Search code examples
localemultilingualglobalization

Which standard language codes should I use for multilingual software?


I often see the abbreviation "en-US", which corresponds with the 2-character language codes standardized in ISO639-1. I also understand that the format of language tags generally consists of a primary language (subtag) code, followed by a series of other subtags separated by dashes, as explained in https://www.rfc-editor.org/rfc/rfc5646.

That link mentions that there are also 3-letter language codes defined in ISO639-2, ISO639-3, and ISO639-5.

Still, there are more codes defined for Windows/.NET here: http://msdn.microsoft.com/en-us/goglobal/bb896001.aspx. These refer to the language tags as "culture names", and use a distinct 3-character code for "language name". So the "culture name" appears to be the 2-character language codes, although I'm not sure why they vary between Windows versions, or how well they follow the standard language codes. Is "en-US" really a "language code" or is it a "culture name"?

If I'm developing software to use language codes, which standard should I use? (The 2-character codes or the 3-character codes? If 3-character, then ISO639- 2, 3, or 5?)

Why should I chose one over the other? (For OS platform or programming framework compatibility?)


Solution

  • Bcp47 is the industry best practice standard for identifying languages. You should use these language tags. Bcp47 dictates that if a language can be identified using a 2 letter or 3 letter tag, the 2 letter tag should be used.

    Cultures and locales are distinct from language tags in how they conceive of the region information. The region information in a language tag identifies the origin of the particular dialect (en-US is American English or the variety of English that originated in the United States), the region information in a locale identifies the location where the information is relevant.

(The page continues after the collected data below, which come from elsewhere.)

Estimated by a model fitted to DFT

| Crystal | Space group | Case | Theory | Result |
|---|---|---|---|---|
| monoclinic HfO2 | - | -2 state of Te on the O site paired with a O vacancy | ML-estimated r2SCAN | long-range migration barrier 3.54 eV |
| zinc-blende CdTe | - | W interstitial in charge state 0 | ML-r2SCAN | rate-limiting migration barrier 0.87 eV |
| Ga2O3 | C2/m | B migration by the interstitial mechanism, β-phase, charge +1 | surrogate r2SCAN | energy barrier for diffusion (excluding formation) 1.32 eV |
| ZnSe | F-43m | interstitial Fe atom, q = +2, zinc-blende | ML-r2SCAN | hopping barrier for long-range diffusion 0.54 eV |
| HfZrO4 | Pc | mobile interstitial Cr in charge state +3, ordered ferroelectric | ML-HSE06 | migration barrier 2.73 eV |
| SiC | P63mc | vacancy-mediated Nb diffusion, 4H, on C's site, paired with a vacancy of C, charge 0 | estimated HSE06 | kinetic barrier to long-range diffusion 5.1 eV |
| AlAs | - | +1 state of interstitial I, zinc-blende | surrogate r2SCAN | migration barrier 1.25 eV |
| ZrSiO4 | - | interstitial Br in charge state +3, zircon-type | ML-predicted r2SCAN | migration barrier 0.92 eV |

Rough figures, taken from calculations and perturbed at random

m-HfO2, Y on Hf's site next to interstitial F; approximate HSE06 (remark: Y_Hf–F_i(0) can rearrange into a lower defect; the host may rearrange around Y_Hf–F_i(0); the host may rearrange around Y_Hf–F_i(-1); Y_Hf–F_i can rearrange into a lower defect); 0/-1 ionization level above the VBM: 0.32 eV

Machine-learning estimates, not calculations

formula; theory; remark; ideal work of separation [J m⁻²]
R-3m Ge4As2Te7(0001) on R-3m BaTiF6(10-10); ML-r2SCAN+rVV10; -; 0.17
film of orthorhombic Cu2GeTe3 (010) on 2H delafossite AgAlO2 (10-10); ML-r2SCAN+rVV10; this method failed a lab check: work of separation; 0.47
P63/mmc Ti3Al(0001) on Fm-3m Ba2MgWO6(111); ML-r2SCAN+rVV10; this method failed a lab check: work of separation; 1.76
film of 3C-Ag (100) on rutile-type RuO2 (101); ML-r2SCAN+rVV10; -; 1.27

Estimates for ideal, clean interfaces

crystal; theory; remark; work of separation [J/m²]
Ni(001) on KTaO3(110) (cubic perovskite structure); ML-r2SCAN+rVV10; this method failed a lab check: a work of adhesion's change between two substrates; 1.31
AuSn(0001) on top of GdSb(100); ML-r2SCAN+rVV10; -; 1.79
TbMg(100) on top of Ca3WO6(010); ML-r2SCAN+rVV10; this method failed a lab check: work of separation; 2.28
hexagonal NbN(10-10) on top of ZrRh3(100); ML-r2SCAN+rVV10; -; 3.39
Sr3GeO(100) on top of cubic CuI(110); ML-r2SCAN+rVV10; -; 1.19
Cu(111) on top of NdZn(111); ML-r2SCAN+rVV10; -; 2.56
Pd(111) on ZrN(001) (rock salt structure); ML-r2SCAN+rVV10; this method has passed no lab check, and failed one on pairs that react; 3.63
LaMg3(100) on top of Nb(110); ML-r2SCAN+rVV10; -; 2.27
AlB2-type YSi2(10-11) on top of NdSe(100); ML-r2SCAN+rVV10; -; 1.18
IrO2(100) on top of AlB2(0001); ML-r2SCAN+rVV10; -; 6.03
In2Ge2O7(010) on top of Li3As(10-10); ML-r2SCAN+rVV10; -; 1.71
Si(111) on top of KErTe2(0001); ML-r2SCAN+rVV10; -; 0.36
Pm-3m HoTl(110) on I4/mmm Ba4Sb2O(101); ML-r2SCAN+rVV10; this method failed a lab check: work of separation; 1.01
P-31m CaSb2O6(10-12) on I41/a CaZnF4(001); ML-r2SCAN+rVV10; -; 1.31
P42/mnm RuO2(110) on R-3m CaGa2As2(11-20); ML-r2SCAN+rVV10; this method failed a lab check: work of separation; 2.22
Ta3Al2C(110) on top of V3Sb(110); ML-r2SCAN+rVV10; -; 5.61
Calculated results with some random noise added

Q: What does approximate HSE give for Be on Ga's site next to P on N's site in wurtzite GaN (space group P63mc) (remark: Be_Ga–P_N can rearrange into a lower defect)?
A: The (+1/0) defect level above the top of the valence band is 0.33 eV.

Q: What does approximate HSE give for Cl on O's site next to F on O's site in alpha-Al2O3 (space group R-3c)?
A: The (+2/0) defect level above the top of the valence band is 7.05 eV.

Q: What does approximate HSE give for N on O's site next to a vacancy of O in MgO (space group Fm-3m) (remark: N_O–v_O(+5) may not be converged)?
A: The (+5/+2) defect level above the top of the valence band is -0.01 eV.

Task: estimate the approximate HSE result for Ca on Al's site next to Ca on Al's site in wurtzite AlN (space group P63mc).
Answer: (-1/-2) defect level above the top of the valence band 2.38 eV

Q: What does approximate HSE give for Ga on Zr's site next to Hf on Zr's site in monoclinic ZrO2 (space group P21/c)?
A: The (0/-1) defect level above the top of the valence band is 1.01 eV.

Q: What does approximate HSE give for Al on Si's site next to interstitial C in 4H-SiC (space group P63mc)?
A: The (+1/0) defect level above the top of the valence band is 1.89 eV.

Task: estimate the approximate HSE result for Al on Ga's site next to S on O's site in β-Ga2O3 (space group C2/m) (remark: the host may rearrange around Al_Ga–S_O(+4)).
Answer: (+4/+2) defect level above the top of the valence band 0.97 eV

Q: What does approximate HSE give for P on a lattice site neighboring N on a lattice site in cubic diamond (carbon)?
A: The (+2/+1) defect level above the top of the valence band is 1.94 eV.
Machine-learning estimates, not calculations

When Fm-3m HfC(100) on I4/mmm Ba2ZrO4(001) is calculated with ML-predicted r2SCAN+rVV10 (remark: this method failed a lab check: work of separation), the work of separation is 0.65 J/m².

Rough figures, taken from calculations and perturbed at random

Q: What does approximate HSE06 give for W at a Hf site next to a Zr_Hf substitution in m-HfO2?
A: The energy of the +1/0 transition above the valence band top is 3.57 eV.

Since the majority of American English speakers also live in the US, the distinction is not really important when it comes to providing information such as how to spell words or format dates or numbers.

    Windows is moving away from the concept of a locale or culture to a more expressive notion of language and region (separately identified) which allows us to identify situations such as a speaker of American English who resides in England.

    Note that there are cases where Windows still uses legacy names that predate this standard and depending on how you rely on the OS, you may need to map between standard compliant names and the legacy name.